Google Employees Leaving Over Face Recognition

Google's project Maven

Do no harm.

This is a creed that Google said it would live by from its conception. Of course, times have changed, expectations for the company may have shifted, but the belief that Google should be putting this mantra into practice with everything they do is still prized among many, including the twelve employees that resigned and the now 4,000 employees that signed a petition urging Google CEO Sundar Pichai to pull out of AI military project, Maven.

Project Maven is a plan initiated by the US Department of Defense, whose goal is to harness the power of artificial intelligence within the US military. Essentially, the objective of the project is to fast-track the analysis of military footage captured by drones using AI to distinguish between humans and other objects.

The project seems innocent enough, but it’s not that simple.

Google Employee Pushback to Project Maven

Employees at Google worry that being involved in the business of war is a stepping stone to bigger, badder, and darker things. As mentioned earlier, 4,000 of the company’s 85,000 employees signed a petition with the hope to inspire Pichai to think twice about allowing the company to move in this seemingly belligerent direction.

The petition began after 12 employees actually resigned after learning that Google was crossing the threshold into war technology. It calls for the company to back out of Project Maven as well as draft a new policy that publicly states that it will not involve Google or any of its contractors in projects that encourage or support any kind of war effort. The employees signing the petition are relying on the fact that Google has never before involved itself in any activities that might support a war, setting a precedent that the employees do not wish to stray away from.

In 2015, employees and bloggers were successful in getting the company to reverse its policy on sexually explicit content on the blog, so this isn’t the only example for how employees have enacted change within the company, but this is the first time the company has seen employees actually resign in response to unwanted actions.

Google’s employees aren’t the only ones who are hoping that Pichai and the company terminate their relationship with the US military and Project Maven. Scholars and academics alike, along with some important top executives at other companies, wrote an open letter to Google CEO Sundar Pichai, CEO of Alphabet Inc. Larry Page, and CEO of Google Cloud Diane Greene, expressing their support for the former employees and those who drafted and signed the petition.

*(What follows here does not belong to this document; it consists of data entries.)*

Relaxed structures: Fm-3m K2S(111) on P63/mmc MoSe2(0001)

4 cells of K2S(111) on 9 of MoSe2(0001), with [01-1] along [11-20]; the film is strained by −4.7% and −4.7% in the plane and +4.6% along its normal. The learned potential PET-MAD placed the film on the substrate, for up to three pairs of terminations. DFT then relaxed up to 6 Å on each side of the interface, with the rest of the substrate held and the rest of the film rigid, and the same atoms of each slab alone.

The interface (40 K, 36 Mo, 20 S and 72 Se atoms), relaxed in r2SCAN+rVV10:
168
Lattice="9.9299 0 0 -4.9649 8.5995 0 0 0 60.48" pbc="T T F"
Se 1.66 0.955 7.071
Se 4.97 0.955 7.071
Se 8.28 0.955 7.071
Se 0.005 3.822 7.071
Se 3.315 3.822 7.071
Se 6.625 3.822 7.071
Se -1.65 6.688 7.071
Se 1.66 6.688 7.071
Se 4.97 6.688 7.071
Mo 0.003 1.91 8.726
Mo 3.313 1.91 8.726
Mo 6.623 1.91 8.726
Mo -1.652 4.777 8.726
Mo 1.658 4.777 8.726
Mo 4.968 4.777 8.726
Mo -3.307 7.643 8.726
Mo 0.003 7.643 8.726
Mo 3.313 7.643 8.726
Se 1.657 0.954 10.375
Se 4.967 0.954 10.375
Se 8.277 0.954 10.375
Se 0.002 3.82 10.375
Se 3.312 3.82 10.375
Se 6.622 3.82 10.375
Se -1.653 6.687 10.375
Se 1.657 6.687 10.375
Se 4.967 6.687 10.375
Se 0 1.911 13.66
Se 3.31 1.911 13.66
Se 6.62 1.911 13.66
Se -1.655 4.777 13.66
Se 1.655 4.777 13.66
Se 4.965 4.777 13.66
Se -3.31 7.644 13.66
Se 0 7.644 13.66
Se 3.31 7.644 13.66
Mo 1.655 0.956 15.319
Mo 4.965 0.956 15.319
Mo 8.275 0.956 15.319
Mo 0 3.822 15.319
Mo 3.31 3.822 15.319
Mo 6.62 3.822 15.319
Mo -1.655 6.689 15.319
Mo 1.655 6.689 15.319
Mo 4.965 6.689 15.319
Se 0 1.911 16.978
Se 3.31 1.911 16.978
Se 6.62 1.911 16.978
Se -1.655 4.777 16.978
Se 1.655 4.777 16.978
Se 4.965 4.777 16.978
Se -3.31 7.644 16.978
Se 0 7.644 16.978
Se 3.31 7.644 16.978
Se 1.655 0.956 20.223
Se 4.965 0.956 20.223
Se 8.275 0.956 20.223
Se 0 3.822 20.223
Se 3.31 3.822 20.223
Se 6.62 3.822 20.223
Se -1.655 6.689 20.223
Se 1.655 6.689 20.223
Se 4.965 6.689 20.223
Mo 0 1.911 21.882
Mo 3.31 1.911 21.882
Mo 6.62 1.911 21.882
Mo -1.655 4.777 21.882
Mo 1.655 4.777 21.882
Mo 4.965 4.777 21.882
Mo -3.31 7.644 21.882
Mo 0 7.644 21.882
Mo 3.31 7.644 21.882
Se 1.655 0.956 23.541
Se 4.965 0.956 23.541
Se 8.275 0.956 23.541
Se 0 3.822 23.541
Se 3.31 3.822 23.541
Se 6.62 3.822 23.541
Se -1.655 6.689 23.541
Se 1.655 6.689 23.541
Se 4.965 6.689 23.541
Se 0.01 1.901 26.772
Se 3.307 1.901 26.771
Se 6.624 1.902 26.764
Se -1.649 4.763 26.771
Se 1.659 4.757 26.773
Se 4.967 4.763 26.77
Se -3.306 7.632 26.769
Se 0.001 7.627 26.764
Se 3.317 7.628 26.764
Mo 1.659 0.939 28.432
Mo 4.964 0.944 28.416
Mo 8.284 0.943 28.418
Mo 0.003 3.809 28.435
Mo 3.315 3.81 28.434
Mo 6.624 3.815 28.424
Mo -1.656 6.672 28.424
Mo 1.66 6.67 28.419
Mo 4.973 6.672 28.424
Se -0.001 1.894 30.089
Se 3.32 1.894 30.086
Se 6.623 1.889 30.058
Se -1.652 4.764 30.094
Se 1.659 4.769 30.092
Se 4.97 4.764 30.094
Se -3.306 7.629 30.094
Se 0.011 7.636 30.062
Se 3.307 7.636 30.065
K 1.73 2.71 33.151
K 6.703 2.744 33.233
K -0.78 6.975 33.207
K 4.246 6.981 33.189
S -0.741 4.134 34.429
S 4.21 4.137 34.42
S -3.233 8.441 34.41
S 1.733 8.434 34.377
K 4.215 1.268 35.562
K 9.18 1.263 35.567
K 1.736 5.576 35.571
K 6.698 5.574 35.594
K 1.728 8.441 37.641
K -0.749 4.138 37.654
K 4.207 4.138 37.653
K -3.236 8.446 37.651
S 4.211 1.275 38.842
S 9.176 1.275 38.842
S 1.729 5.574 38.842
S 6.694 5.574 38.842
K 1.728 2.707 40.012
K 6.693 2.707 40.012
K -0.754 7.007 40.012
K 4.211 7.007 40.012
K 4.211 1.274 42.121
K 9.176 1.274 42.121
K 1.729 5.574 42.121
K 6.693 5.574 42.121
S 1.729 2.708 43.291
S 6.694 2.708 43.291
S -0.754 7.008 43.291
S 4.211 7.008 43.291
K -0.754 4.14 44.46
K 4.211 4.14 44.46
K -3.237 8.44 44.46
K 1.728 8.44 44.46
K 1.729 2.707 46.569
K 6.693 2.707 46.569
K -0.754 7.007 46.569
K 4.211 7.007 46.569
S -0.754 4.141 47.739
S 4.211 4.141 47.739
S -3.236 8.441 47.739
S 1.729 8.441 47.739
K 4.211 1.276 48.895
K 9.176 1.276 48.895
K 1.728 5.576 48.895
K 6.693 5.576 48.895
K -0.755 4.156 50.977
K 4.21 4.156 50.977
K -3.237 8.455 50.977
K 1.728 8.455 50.977
S 4.208 1.291 52.167
S 9.173 1.291 52.167
S 1.726 5.59 52.167
S 6.691 5.59 52.167
K 1.725 2.721 53.375
K 6.69 2.721 53.375
K -0.757 7.021 53.375
K 4.208 7.021 53.375

The strained slab of Fm-3m K2S(111) alone (40 K and 20 S atoms), relaxed in r2SCAN+rVV10:
60
Lattice="9.9299 0 0 -4.9649 8.5995 0 0 0 33.6" pbc="T T F"
K 1.732 2.71 6.718
K 6.689 2.709 6.715
K -0.765 7.012 6.714
K 4.203 7.011 6.718
S -0.756 4.14 7.925
S 4.212 4.142 7.922
S -3.241 8.444 7.927
S 1.72 8.437 7.918
K 4.205 1.275 9.117
K 9.166 1.28 9.115
K 1.729 5.573 9.115
K 6.691 5.575 9.116
K -0.76 4.148 11.189
K 4.204 4.147 11.196
K -3.242 8.449 11.195
K 1.726 8.446 11.189
S 4.207 1.282 12.354
S 9.171 1.282 12.354
S 1.724 5.581 12.354
S 6.689 5.581 12.354
K 1.724 2.714 13.523
K 6.689 2.714 13.523
K -0.759 7.014 13.523
K 4.206 7.014 13.523
K 4.206 1.281 15.632
K 9.171 1.281 15.632
K 1.724 5.581 15.632
K 6.689 5.581 15.632
S 1.724 2.715 16.802
S 6.689 2.715 16.802
S -0.759 7.015 16.802
S 4.206 7.015 16.802
K -0.759 4.147 17.972
K 4.206 4.147 17.972
K -3.241 8.447 17.972
K 1.724 8.447 17.972
K 1.724 2.714 20.081
K 6.689 2.714 20.081
K -0.759 7.014 20.081
K 4.206 7.014 20.081
S -0.759 4.148 21.25
S 4.206 4.148 21.25
S -3.241 8.448 21.25
S 1.724 8.448 21.25
K 4.206 1.284 22.406
K 9.171 1.284 22.406
K 1.724 5.583 22.406
K 6.689 5.583 22.406
K -0.759 4.163 24.488
K 4.205 4.163 24.488
K -3.242 8.462 24.488
K 1.723 8.462 24.488
S 4.204 1.298 25.678
S 9.169 1.298 25.678
S 1.721 5.597 25.678
S 6.686 5.597 25.678
K 1.72 2.728 26.886
K 6.685 2.728 26.886
K -0.762 7.028 26.886
K 4.203 7.028 26.886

The letter urged Google to join others in the field in calling for an international treaty prohibiting autonomous weapon systems.

Google’s Response to Project Maven Protests

Though Google has yet to stop work on the current Project Maven contract, Google Cloud CEO Diane Greene announced in a closed meeting with employees in late May that it would not renew the contract with the Department of Defense. This was confirmed officially in a post by Greene on June 7th.

That same day, Pichai published new principles guiding Google’s AI work. The guidelines are a good step in the right direction, but are worryingly subjective. For example, in the first principle, “Be socially beneficial,” includes a description saying “we will take into account a broad range of social and economic factors, and will proceed where we believe that the overall likely benefits substantially exceed the foreseeable risks and downsides.” That all sounds well and good, but the ultimate cost-benefit analysis is in Google’s hands alone. Devin Coldewey of TechCrunch has don’t a solid job outlining the concerns with Google’s new AI guidelines.

In the end, the employees protests have leveraged some changes, but Google’s response hasn’t been as decisive as the employee-activists and academic community had hoped. These actions fall short of the request to halt work on Project Maven and the guidelines outlined by Pichai don’t explicitly bar the company from engaging in military projects moving forward.

Why Is Artificial Intelligence Regulation for Military Important?

The thing about AI is that, at least at this point, the responsibility falls completely on us. We create the technology, design the algorithms, and even tell the programs what to focus on to facilitate machine learning. If all the government wants to do with the technology is use it to expedite their photo recognition process, that’s all it will do. The fear, however, is that this is simply the first step down a dangerous and slippery path to weaponizing AI and Google becoming a name that is synonymous with violence. This is why the employees have decided to fight against the company and its policies. Once the process begins, it’s so much harder to pull out.

In 1899, the most powerful states in the world signed a treaty that banned military use of aircraft. The reason for this was the world’s leaders recognized the potential destructive power of such military equipment. After five years, the treaty was allowed to expire and war as we know it began. Weaponized aircraft saw the slaughter that would become World War I.

Experts see a similar story forming in regard to artificial intelligence.

If we don’t put permanent safeguards in place, we are looking at a ridiculously high probability that AI will change the face of war as we know it—and not necessarily for the better. AI could be as transformative as nuclear weapons. When it comes to war, we need not only look at the potential influences that AI might have now, but more importantly what impact it may have on the future.

Should AI be banned for military use? What nuance is critical here, in your opinion?